# WHAT THE TASK ASKS
In the data that follows, find the line with "15 Å³ per atom | - |"; transcribe it, every later line up to the one with "b-axis length: 8.836 Å", and that line as well, exactly and with no others.

# TASK INPUT
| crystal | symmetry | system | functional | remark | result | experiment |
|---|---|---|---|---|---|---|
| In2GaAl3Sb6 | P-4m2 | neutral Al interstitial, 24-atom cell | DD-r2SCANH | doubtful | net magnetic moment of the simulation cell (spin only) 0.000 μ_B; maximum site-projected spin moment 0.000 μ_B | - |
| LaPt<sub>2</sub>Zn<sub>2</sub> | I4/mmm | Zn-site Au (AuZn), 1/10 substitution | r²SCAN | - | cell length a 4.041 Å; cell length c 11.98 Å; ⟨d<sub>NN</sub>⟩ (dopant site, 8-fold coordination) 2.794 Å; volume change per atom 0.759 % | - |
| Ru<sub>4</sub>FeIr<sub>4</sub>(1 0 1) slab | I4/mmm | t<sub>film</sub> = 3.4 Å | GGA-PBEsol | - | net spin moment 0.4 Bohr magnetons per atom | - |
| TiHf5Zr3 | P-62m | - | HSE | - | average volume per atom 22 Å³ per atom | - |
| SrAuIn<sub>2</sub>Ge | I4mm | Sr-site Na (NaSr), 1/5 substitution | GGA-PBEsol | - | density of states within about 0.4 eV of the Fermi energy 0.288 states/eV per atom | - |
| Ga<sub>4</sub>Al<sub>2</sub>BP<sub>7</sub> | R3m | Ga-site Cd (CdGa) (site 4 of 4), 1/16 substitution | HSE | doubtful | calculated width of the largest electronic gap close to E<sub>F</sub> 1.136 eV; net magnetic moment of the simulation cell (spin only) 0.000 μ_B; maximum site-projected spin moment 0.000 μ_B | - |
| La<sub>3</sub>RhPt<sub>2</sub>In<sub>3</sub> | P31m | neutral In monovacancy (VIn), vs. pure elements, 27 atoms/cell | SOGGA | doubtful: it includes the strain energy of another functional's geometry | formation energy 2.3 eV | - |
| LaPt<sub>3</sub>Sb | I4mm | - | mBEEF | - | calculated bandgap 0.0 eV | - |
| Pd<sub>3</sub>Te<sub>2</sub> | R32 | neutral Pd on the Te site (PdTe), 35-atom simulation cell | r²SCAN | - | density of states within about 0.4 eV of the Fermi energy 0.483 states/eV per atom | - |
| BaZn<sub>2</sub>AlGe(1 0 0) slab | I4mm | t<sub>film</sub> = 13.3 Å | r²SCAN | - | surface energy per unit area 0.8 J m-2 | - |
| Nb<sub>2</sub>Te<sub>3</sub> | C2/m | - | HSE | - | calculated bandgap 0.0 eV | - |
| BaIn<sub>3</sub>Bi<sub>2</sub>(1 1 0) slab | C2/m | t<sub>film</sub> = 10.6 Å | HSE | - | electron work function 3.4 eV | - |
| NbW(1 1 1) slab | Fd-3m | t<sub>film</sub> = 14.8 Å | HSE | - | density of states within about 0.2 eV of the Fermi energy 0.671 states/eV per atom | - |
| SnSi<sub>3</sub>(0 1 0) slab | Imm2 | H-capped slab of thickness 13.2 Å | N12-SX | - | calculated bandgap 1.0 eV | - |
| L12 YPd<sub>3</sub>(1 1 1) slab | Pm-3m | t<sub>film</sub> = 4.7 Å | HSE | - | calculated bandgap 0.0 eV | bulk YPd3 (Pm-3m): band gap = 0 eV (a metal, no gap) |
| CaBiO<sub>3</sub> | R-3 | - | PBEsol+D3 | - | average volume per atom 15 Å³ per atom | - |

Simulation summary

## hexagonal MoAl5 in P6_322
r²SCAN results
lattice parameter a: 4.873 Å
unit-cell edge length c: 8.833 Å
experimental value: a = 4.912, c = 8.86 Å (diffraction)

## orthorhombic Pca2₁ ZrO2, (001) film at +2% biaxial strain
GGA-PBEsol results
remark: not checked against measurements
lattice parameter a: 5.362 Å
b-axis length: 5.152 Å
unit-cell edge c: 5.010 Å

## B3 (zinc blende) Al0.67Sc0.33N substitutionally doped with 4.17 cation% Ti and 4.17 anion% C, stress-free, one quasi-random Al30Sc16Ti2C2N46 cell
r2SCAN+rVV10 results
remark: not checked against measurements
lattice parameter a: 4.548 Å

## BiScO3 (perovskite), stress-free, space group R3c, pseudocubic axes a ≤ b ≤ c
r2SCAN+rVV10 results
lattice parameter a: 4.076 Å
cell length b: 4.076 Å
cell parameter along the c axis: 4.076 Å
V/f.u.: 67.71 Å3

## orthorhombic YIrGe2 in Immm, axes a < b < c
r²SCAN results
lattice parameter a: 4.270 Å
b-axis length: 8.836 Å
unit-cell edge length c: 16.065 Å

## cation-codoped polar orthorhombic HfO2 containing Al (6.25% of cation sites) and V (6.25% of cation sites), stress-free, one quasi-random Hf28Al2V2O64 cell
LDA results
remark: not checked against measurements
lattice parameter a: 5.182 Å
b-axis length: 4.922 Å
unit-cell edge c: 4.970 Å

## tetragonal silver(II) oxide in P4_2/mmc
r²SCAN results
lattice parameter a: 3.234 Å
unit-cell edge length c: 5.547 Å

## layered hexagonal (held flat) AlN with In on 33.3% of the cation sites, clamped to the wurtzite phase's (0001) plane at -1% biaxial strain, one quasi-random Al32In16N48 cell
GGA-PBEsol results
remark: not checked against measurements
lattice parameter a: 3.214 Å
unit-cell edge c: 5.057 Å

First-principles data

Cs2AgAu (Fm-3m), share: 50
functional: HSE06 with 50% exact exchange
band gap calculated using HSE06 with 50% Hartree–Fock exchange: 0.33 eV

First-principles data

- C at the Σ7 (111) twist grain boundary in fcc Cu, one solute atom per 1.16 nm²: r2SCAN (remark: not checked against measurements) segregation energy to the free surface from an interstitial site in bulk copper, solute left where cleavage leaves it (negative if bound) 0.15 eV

# OUTPUT OF THE EXERCISE
| CaBiO<sub>3</sub> | R-3 | - | PBEsol+D3 | - | average volume per atom 15 Å³ per atom | - |

Simulation summary

## hexagonal MoAl5 in P6_322
r²SCAN results
lattice parameter a: 4.873 Å
unit-cell edge length c: 8.833 Å
experimental value: a = 4.912, c = 8.86 Å (diffraction)

## orthorhombic Pca2₁ ZrO2, (001) film at +2% biaxial strain
GGA-PBEsol results
remark: not checked against measurements
lattice parameter a: 5.362 Å
b-axis length: 5.152 Å
unit-cell edge c: 5.010 Å

## B3 (zinc blende) Al0.67Sc0.33N substitutionally doped with 4.17 cation% Ti and 4.17 anion% C, stress-free, one quasi-random Al30Sc16Ti2C2N46 cell
r2SCAN+rVV10 results
remark: not checked against measurements
lattice parameter a: 4.548 Å

## BiScO3 (perovskite), stress-free, space group R3c, pseudocubic axes a ≤ b ≤ c
r2SCAN+rVV10 results
lattice parameter a: 4.076 Å
cell length b: 4.076 Å
cell parameter along the c axis: 4.076 Å
V/f.u.: 67.71 Å3

## orthorhombic YIrGe2 in Immm, axes a < b < c
r²SCAN results
lattice parameter a: 4.270 Å
b-axis length: 8.836 Å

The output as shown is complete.